### Task objective
Restate word for word the lines of the material below, from the line with "TaMoCo4, P-3m1, -, PET-OMat-S" to the line with "NaAgF2, Pmma, -, r²SCAN, -, density", both lines included, and no others.

### Supplied records
compound, space group, case, functional, remark, result
TaMoCo4, P-3m1, -, PET-OMat-S (machine-learned potential), -, shear modulus (Hill average) 104.0 GPa; Young's modulus (Hill average) 267.8 GPa; elastic constant C11 376.9 GPa; elastic constant C12 131.4 GPa; elastic constant C13 132.9 GPa; elastic constant C33 339.5 GPa
C16H4F6P2S2, P-1, -, r²SCAN, -, hole mass (harmonic mean over directions) 2.859 m_e
SrBaZrVO6, F-43m, -, r²SCAN, -, magnetic moment 0.10 μB per atom
Li2SrGeS3Se, Cm, -, HSE06, -, formation energy -1.33 eV per atom
Ir4Co4Si3Ge, Pm, -, HSE06, -, density of states within about 0.4 eV of the Fermi level 0.241 states/eV per atom; spin polarisation near the Fermi level -0.88 %; largest spin moment on one atom 1.976 μB
NaAgF2, Pmma, -, r²SCAN, -, density 5.094 g/cm³; mean distance to the nearest neighbour 2.394 Å; lattice constant a 5.916 Å; lattice constant b 3.226 Å; lattice constant c 5.768 Å; mean distance from the Na site to its 6 nearest neighbours 2.402 Å
C5FeO5, C2/c, at 1 GPa, r²SCAN+D3(BJ), doubtful, hole mass (harmonic mean over directions) 5.737 m_e
manganese(III) sulfide (Mn2S3), R-3c, -1.5% biaxial strain in the (0001) plane, r²SCAN, -, density of states within about 0.2 eV of the Fermi level 0.433 states/eV per atom; largest spin moment on one atom 2.832 μB
MnFe3Pd3Ni, Pmm2, at 8 GPa, r²SCAN, -, longest distance from Fe to its first shell of neighbours 2.819 Å; change in volume -4.113 %
InAl2, P-3m1, -3% biaxial strain in the (0001) plane, r²SCAN, -, "density of states within about 0.2 eV of the Fermi level 0.382 states/eV per atom; mean Fermi velocity 13.50 10⁵ m/s; energy relative to the unstrained cell 14.59 meV/atom; mean in-plane stress, positive in tension -3.900 GPa"
Zn8Se5STe2, F222, -, LDA, doubtful: it includes the strain energy of another functional's geometry, formation energy -0.34 eV per atom
B4N2PBi, Cm, -, r²SCAN, -, density of states within about 0.2 eV of the Fermi level 0.246 states/eV per atom
Hf5NbCo4, P4/mmm, -, PBEsol, -, formation energy -0.29 eV per atom
Al5N3As2, C2, -, PBEsol, -, bulk modulus 129 GPa
La3Ni2S6, I4/mmm, -, AM05, -, theoretical band gap 0.00 eV
Ta2PdSb3, P-4m2, on the lattice of Hf2PdSb3, PBEsol, -, bulk modulus 100 GPa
Simulation summary

| Formula | Symmetry | Case | Method | Remark | Result |
|---|---|---|---|---|---|
| InGaAsSb | Cm | (010) surface, 6.5 Å film | DFT (LDA) | - | computed band-gap energy 0.25 eV |
| SrY<sub>2</sub>Ag<sub>2</sub>Al<sub>7</sub> | #166 | Ga-on-Al substitution (7-fold site), substituted fraction x = 1/28 | DFT-PBEsol | - | density of electronic states g(E) within roughly 0.4 eV on either side of the Fermi level 0.403 states/eV per atom |
| Cr<sub>2</sub>TaNbC<sub>4</sub> | #166 | (11-20)-oriented surface, film thickness 7.7 Å | HISS | - | density of electronic states g(E) within roughly 0.2 eV on either side of the Fermi level 0.241 states/eV per atom; electron spin polarization in an energy window around E<sub>F</sub> 38.92 %; highest spin moment of any atom 2.823 Bohr magnetons |
| PdAu<sub>4</sub>Ag<sub>3</sub> | #139 | (100)-oriented surface, film thickness 8.1 Å | DFT-HSE06 | - | computed band-gap energy 0.00 eV |
| InGa<sub>2</sub>As<sub>3</sub> | #1 | Sn-on-In substitution, substituted fraction x = 1/6 | DFT-r2SCAN | doubtful | ΔE<sub>sub</sub> 1.04 eV |
| Sr<sub>2</sub>PAt | #166 | S-on-P substitution, substituted fraction x = 1/7 | DFT-r2SCAN | doubtful | ΔE<sub>sub</sub> -1.05 eV |
| MgNiZn<sub>11</sub> | #2 | neutral Zn-site vacancy (next to 2 Mg, 1 Ni and 9 Zn), 26-atom supercell, referenced to the pure elements | DFT-r2SCAN | - | ΔE<sub>f</sub> 0.41 eV |
| RbCuZnS<sub>2</sub> | #67 | - | PET-MAD-S 1.6 (machine-learned potential) | - | B<sub>0</sub> 26 GPa |
| Ba<sub>6</sub>O<sub>5</sub>F | #12 | (010)-oriented surface, film thickness 17.4 Å | r2SCAN+D3(BJ) | - | density of electronic states g(E) within roughly 0.2 eV on either side of the Fermi level 0.279 states/eV per atom |
| Ti<sub>8</sub>MnCu<sub>3</sub> | #123 | Ni-on-Cu substitution (site 1 of 2), substituted fraction x = 1/12 | DFT-r2SCAN | - | density of electronic states g(E) within roughly 0.4 eV on either side of the Fermi level 0.946 states/eV per atom |
| Hägg carbide (Fe<sub>5</sub>C<sub>2</sub>) | - | (001)-oriented surface, film thickness 9.7 Å | DFT-HSE06 | doubtful: it includes the strain energy of another functional's geometry | surface formation energy 1.82 J/m^2 |
| ZrNiCuAl | #187 | - | DFT (LDA) | - | density of electronic states g(E) within roughly 0.2 eV on either side of the Fermi level 0.638 states/eV per atom |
Calculated properties

Ca2SbBr (space group R-3m) (using the Sr2SbBr cell parameters) was studied in mBEEF, where its computed band gap equals 1.90 eV. K2AuBi (space group Cmcm) was studied in r²SCAN, where its density equals 5.650 g/cm³, its mean distance to the nearest neighbour equals 3.132 Å, its lattice constant a equals 10.71 Å, its lattice constant b equals 7.860 Å, its lattice constant c equals 6.758 Å and its mean distance from K to its 2 nearest neighbours equals 3.516 Å. When it is measured, a = 10.632 Å (single crystal, single-crystal X-ray diffraction, on the paper's own axes). Within PET-OMat-S (machine-learned potential), In2AlNAs2 (space group I-4m2) ((001)-plane biaxial strain: +0.5%) is found to have a volume of 22.6 Å³/atom. TiTaSb (space group I4/mmm) (+3.6% shear strain between [001] and [110]) was studied in HSE06, where its density of states within about 0.2 eV of the Fermi level equals 0.414 states/eV per atom, its energy relative to the unstrained cell equals 2.902 meV/atom and its shear stress equals 1.353 GPa.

DFT results

According to GGA-PBE, Mg2ZnO3 (C2/m) (-0.75% biaxial strain in the (001) plane) has an electron band mass of 0.29 m₀.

DFT results

Calculations on AsCu3S4 in Pmn21, No. 31 with r2SCAN yield a gravimetric O2 uptake in the first step of 12.2 %. With r2SCAN+rVV10, we obtain for LaNaTe4 in P4/nbm, No. 125 a gravimetric O2 uptake in the first step of 1.9 %. With r2SCAN+rVV10, we obtain for HgCdSe2 in R3m a gravimetric O2 uptake in the first step of 10.2 %. Calculations on As4Na4Ra2Sn in P63cm, No. 185 with r2SCAN+rVV10 yield a gravimetric O2 uptake in the first step of 0.9 %. With r2SCAN+rVV10, we obtain for AgAuSe in Cmcm, No. 63 a gravimetric O2 uptake in the first step of 4.2 %. With r2SCAN, we obtain for ordered W0.5Mo0.5Te2 in P-6m2, No. 187 a gravimetric O2 uptake in the first step of 5.5 %. Calculations on P2SbSe6Tl in P-31c, No. 163 with r2SCAN+rVV10 yield a gravimetric O2 uptake in the first step of 10.8 %. With r2SCAN, we obtain for Hg2S4Sn in I-4, No. 82 a gravimetric O2 uptake in the first step of 4.9 %. With r2SCAN, we obtain for Ga4HgP4Se in R3m, No. 160 a gravimetric O2 uptake in the first step of 32.8 %. Calculations on AsS3Sb in P21/c, No. 14 with r2SCAN+rVV10 yield a gravimetric O2 uptake in the first step of 13.7 %. Calculations on CsGaS2-mC16 in C2/c with r2SCAN+rVV10 yield a gravimetric O2 uptake in the first step of 8.0 %. With r2SCAN, we obtain for Er2Sb2Sn in P4/nmm, No. 129 a gravimetric O2 uptake in the first step of 4.6 %. Calculations on CsPSe4 in C2/m, No. 12 with r2SCAN+rVV10 yield a gravimetric O2 uptake in the first step of 3.3 %. Calculations on CsCuSe in Cmcm, No. 63 with r2SCAN yield a gravimetric O2 uptake in the first step of 5.8 %. With r2SCAN+rVV10, we obtain for GaRbS6Sn2 in P1, No. 1 a gravimetric O2 uptake in the first step of 9.6 %. Calculations on CdSe4Tl2 in I-4, No. 82 with r2SCAN+rVV10 yield a gravimetric O2 uptake in the first step of 5.7 %.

Calculations on breakdown of HCOOH* into HCO* and OH* on an Mo(110) surface carrying a preadsorbed Br layer of 5.3 atoms per nm² (slab area 1.12 × 10⁻¹⁴ cm² per cell) with harmonic transition-state theory on r²SCAN+rVV10//rev-vdW-DF2 (remark: the same calculation in rev-vdW-DF2 missed its lab check on clean surfaces' barriers; the layer rearranges into a higher form than its reference, and a lower one may exist; any barrier to entering the layer is left out) yield a log10 of the reaction probability per collision from the gas (300 °C, if the layer doesn't block it) of 0.0.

### Solution to the problem
TaMoCo4, P-3m1, -, PET-OMat-S (machine-learned potential), -, shear modulus (Hill average) 104.0 GPa; Young's modulus (Hill average) 267.8 GPa; elastic constant C11 376.9 GPa; elastic constant C12 131.4 GPa; elastic constant C13 132.9 GPa; elastic constant C33 339.5 GPa
C16H4F6P2S2, P-1, -, r²SCAN, -, hole mass (harmonic mean over directions) 2.859 m_e
SrBaZrVO6, F-43m, -, r²SCAN, -, magnetic moment 0.10 μB per atom
Li2SrGeS3Se, Cm, -, HSE06, -, formation energy -1.33 eV per atom
Ir4Co4Si3Ge, Pm, -, HSE06, -, density of states within about 0.4 eV of the Fermi level 0.241 states/eV per atom; spin polarisation near the Fermi level -0.88 %; largest spin moment on one atom 1.976 μB
NaAgF2, Pmma, -, r²SCAN, -, density 5.094 g/cm³; mean distance to the nearest neighbour 2.394 Å; lattice constant a 5.916 Å; lattice constant b 3.226 Å; lattice constant c 5.768 Å; mean distance from the Na site to its 6 nearest neighbours 2.402 Å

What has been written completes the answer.